So when a few hundred bison venture out of the park into the Gardiner Basin at the wrong time each year, their fate is gloomy. This year, about 600 bison were removed after leaving YellowstoneIn years past, these migrants were killed by the thousands. That still happens, but not with such reckless abandon as in previous years. Instead of an outright firing-line at the border, the herd is now rounded up and brought to slaughter, the meat given to Native American tribes. About 200 bison met this fate this year.

One of the park's biggest bulls looking for fresh grass along the Yellowstone River.

Upset by the annual annihilation of America’s most treasured bison herd, advocates and managers are now trying to design solutions that please all stakeholders. For instance, researchers have just concluded that with proper quarantine, testing, and culling, you can definitively declare a group of bison “brucellosis-free.” With this stamp of approval, the bison can be brought to Native American reservations to be used as agricultural and cultural resources. Or be brought to Ted Turner’s huge conservation ranches. In the future, the cleared bison may be the source for restoration herds on the American Prairie Reserve or the Tribal National Park.

A small herd of females and calves passing by.

Only 60 bison were quarantined this year. About 200 were consigned to slaughter. What happens to the remainder? Native American tribes are given special permits to exercise century-old treaty rights to hunt bison off-reservation under their own rules and regulations. These hunts accounted for roughly 263 bison this year. It’s nice to see the federal government following through on some much-needed reparations, especially after we slaughtered 99.999% of America’s bison to starve out the Indians. However, these tribal hunts have meant that gut-piles and bloody snow litter the Gardiner Basin, making for some interesting discussion on wildlife watching excursions like ours. Native Americans are also in disagreement over the ethics of hunting these animals in such circumstances.

Things are looking promising for these big guys. Which is good, because they have enough to worry about as it is. The Montana Supreme Court just ruled that bison may now be legally tolerated in roughly 400,000 acres outside the north and west entrances. Also, the World Wildlife Fund and the Intertribal Buffalo Council are working together to establish tribal quarantine facilities so that more wandering bison can be held and transferred to reservations and restoration projects instead of being killed.

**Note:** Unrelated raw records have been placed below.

Task: estimate the GFN1-xTB (tight binding) result for a neutral Se vacancy (site 1 of 3) in Mo2SSe3 (P-6m2) (36-atom cell) (remark: doubtful: it relaxed to a cell whose proportions differ from the given one's by over 8%).
Answer: computed largest eigenvalue gap in the neighborhood of the Fermi level 0.384 eV and computed E$_{LUMO}$ − E$_{HOMO}$ 0.384 eV

Task: estimate the PBEsol+D3 result for Al1 P1 S2 Se2 (P$\bar{4}$, No. 81).
Answer: computed largest eigenvalue gap in the neighborhood of the Fermi level 1.613 eV and computed E$_{LUMO}$ − E$_{HOMO}$ 1.613 eV

Task: estimate the PBE+D3(BJ) result for the point defect N$_{\mathrm{S}}$ in Al2 S1 Se1 (P$\bar{6}$m2, No. 187) (on 1 of 8 sublattice sites) (remark: doubtful: the moment doesn't fit the electron count, so bands are partly filled on this k-mesh).
Answer: computed largest eigenvalue gap in the neighborhood of the Fermi level 0.923 eV and computed E$_{LUMO}$ − E$_{HOMO}$ 0.000 eV

Q: What does PW91 give for Cu2 Ga1 O4 Sc1 (P$\bar{3}$m1, No. 164)?
A: The computed largest eigenvalue gap in the neighborhood of the Fermi level is 0.891 eV and the computed E$_{LUMO}$ − E$_{HOMO}$ is 0.891 eV.

Q: What does HSE06 give for MgZnSe2 (P3m1) (under -0.8% of biaxial strain in the (0001) plane)?
A: The computed largest eigenvalue gap in the neighborhood of the Fermi level is 2.900 eV and the computed E$_{LUMO}$ − E$_{HOMO}$ is 2.900 eV.

Q: What does r2SCAN give for Hf1 O8 Si1 Zr2 (I$\bar{4}$, No. 82)?
A: The computed largest eigenvalue gap in the neighborhood of the Fermi level is 4.711 eV and the computed E$_{LUMO}$ − E$_{HOMO}$ is 4.711 eV.

Task: estimate the HSE06@PBE result for the neutral point defect V$_{\mathrm{O}}$ (4-fold site) in Al3 In1 O6 (R3, No. 146) (supercell size: 40 atoms).
Answer: computed largest eigenvalue gap in the neighborhood of the Fermi level 3.538 eV and computed E$_{LUMO}$ − E$_{HOMO}$ 3.538 eV

Task: estimate the PW91 result for Ge3 Si1 (P3m1, No. 156) (with -0.75% equibiaxial strain applied parallel to (0001)).
Answer: computed largest eigenvalue gap in the neighborhood of the Fermi level 0.373 eV and computed E$_{LUMO}$ − E$_{HOMO}$ 0.373 eV

Q: What does PBEsol give for the point defect Ni$_{\mathrm{Co}}$ in Au1 Co1 Hf2 Sn2 (R3m, No. 160) (on 1 of 4 sublattice sites)?
A: The computed largest eigenvalue gap in the neighborhood of the Fermi level is 0.658 eV and the computed E$_{LUMO}$ − E$_{HOMO}$ is 0.000 eV.

Task: estimate the AM05 result for the point defect F$_{\mathrm{O}}$ in antiperovskite lithium oxychloride (on 1 of 8 sublattice sites) (remark: doubtful: the moment doesn't fit the electron count, so bands are partly filled on this k-mesh).
Answer: computed largest eigenvalue gap in the neighborhood of the Fermi level 4.575 eV and computed E$_{LUMO}$ − E$_{HOMO}$ 0.000 eV

Q: What does HSE06 give for Mo substituting for W in a sheet of WSe2 (1 in 12)?
A: The computed largest eigenvalue gap in the neighborhood of the Fermi level is 2.180 eV and the computed E$_{LUMO}$ − E$_{HOMO}$ is 2.180 eV.

Q: What does TPSS give for the neutral point defect Ti$_{\mathrm{Mg}}$ in B2 Mg1 O6 Ti1 (R$\bar{3}$, No. 148) (supercell size: 40 atoms)?
A: The computed largest eigenvalue gap in the neighborhood of the Fermi level is 2.713 eV and the computed E$_{LUMO}$ − E$_{HOMO}$ is 0.000 eV.

Task: estimate the HSE06@PBE result for Ga4 Hg1 S8 Zn1 (P1, No. 1).
Answer: computed largest eigenvalue gap in the neighborhood of the Fermi level 2.633 eV and computed E$_{LUMO}$ − E$_{HOMO}$ 2.633 eV

Q: What does PBE+U give for the point defect Mg$_{\mathrm{In}}$ in Al1 As1 In1 P1 (R3m, No. 160) (1 in every 7, with -1.5% equibiaxial strain parallel to (0001) in the ordered crystal's frame)?
A: The computed largest eigenvalue gap in the neighborhood of the Fermi level is 0.864 eV and the computed E$_{LUMO}$ − E$_{HOMO}$ is 0.000 eV.

Q: What does HSE06 give for Ge3 N8 Si3 (R3, No. 146)?
A: The computed largest eigenvalue gap in the neighborhood of the Fermi level is 4.679 eV and the computed E$_{LUMO}$ − E$_{HOMO}$ is 4.679 eV.

Q: What does PBE give for the neutral point defect W$_{\mathrm{Mo}}$ in a sheet of Mo1 S4 W1 (supercell size: 36 atoms)?
A: The computed largest eigenvalue gap in the neighborhood of the Fermi level is 1.690 eV and the computed E$_{LUMO}$ − E$_{HOMO}$ is 1.690 eV.

As measured, undoped Se0.5Te0.5 (alloy, P3121) has an optical gap of 0.75 eV (approximate, nominal composition, optical absorption).
Q: What does HSEsol give for the neutral point defect O$_{\mathrm{i}}$ in Se1 Te1 (C2, No. 5) (supercell size: 36 atoms)?
A: The computed largest eigenvalue gap in the neighborhood of the Fermi level is 0.966 eV and the computed E$_{LUMO}$ − E$_{HOMO}$ is 0.966 eV.

Task: estimate the r2SCAN result for the point defect Al$_{\mathrm{C}}$ in minrecordite (CaZnC$_{2}$O$_{6}$) (on 1 of 8 sublattice sites).
Answer: computed largest eigenvalue gap in the neighborhood of the Fermi level 4.354 eV and computed E$_{LUMO}$ − E$_{HOMO}$ 0.000 eV

Task: estimate the HSE06 result for Al substituting for Ge (site 2 of 4) in Ge4STeSe2 (Pm) (1 in 16).
Answer: computed largest eigenvalue gap in the neighborhood of the Fermi level 0.723 eV and computed E$_{LUMO}$ − E$_{HOMO}$ 0.000 eV

Experimentally, In0.5Al0.5P (zincblende random alloy, F-43m) has a smallest direct gap of 2.6 eV (film, low-temperature optical absorption).
Q: What does PBE+D4 give for a neutral Al vacancy (site 1 of 2) in InAlP2 (P3m1) (32-atom cell) (remark: doubtful: the moment doesn't fit the electron count, so bands are partly filled on this k-mesh)?
A: The computed largest eigenvalue gap in the neighborhood of the Fermi level is 1.119 eV and the computed E$_{LUMO}$ − E$_{HOMO}$ is 0.000 eV.

Task: estimate the AM05 result for the neutral point defect V$_{\mathrm{N}}$ (next to 2 Sc and 4 Y) in N2 Sc1 Y1 (C2/m, No. 12) (supercell size: 32 atoms).
Answer: computed largest eigenvalue gap in the neighborhood of the Fermi level 0.382 eV and computed E$_{LUMO}$ − E$_{HOMO}$ 0.000 eV

Task: estimate the LAK result for cesium aluminate (I4$_{1}$/amd, No. 141) (with -1% equibiaxial strain applied parallel to (001)).
Answer: computed largest eigenvalue gap in the neighborhood of the Fermi level 5.619 eV and computed E$_{LUMO}$ − E$_{HOMO}$ 5.619 eV

Task: estimate the HSE06 result for the neutral point defect V$_{\mathrm{As}}$ (site 3 of 4) in Al1 As4 Ga4 P1 (P1, No. 1) (supercell size: 30 atoms).
Answer: computed largest eigenvalue gap in the neighborhood of the Fermi level 0.591 eV, net spin magnetic moment per cell 1 μB and largest on-site spin moment 0.140 μB

Experiment gives undoped Al2O3 (R-3c) a band gap of 8.8 eV.
Task: estimate the PBEsol result for the point defect N$_{\mathrm{O}}$ in alpha-aluminum oxide (R$\bar{3}$c, No. 167) (on 1 of 24 sublattice sites).
Answer: computed largest eigenvalue gap in the neighborhood of the Fermi level 4.505 eV and computed E$_{LUMO}$ − E$_{HOMO}$ 0.872 eV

A train of bison walking through the Gardiner Canyon, heading towards the park's boundary.

Hopefully, with continued conservation efforts, fewer of these Yellowstone migrants will be economic nuisances to the cattle industry, and more will become the pioneers of new herds across the Great Plains.

An hour-old bison calf standing for the very first time. May 2013.


  1. Sean,
    Thank you again for an outstanding informative trip. The photographs are great and as in the tour, the discussion very informative and balanced with the many points of view. We also hope and advocate for a common sense solution that can balnce the needs of all including the bison.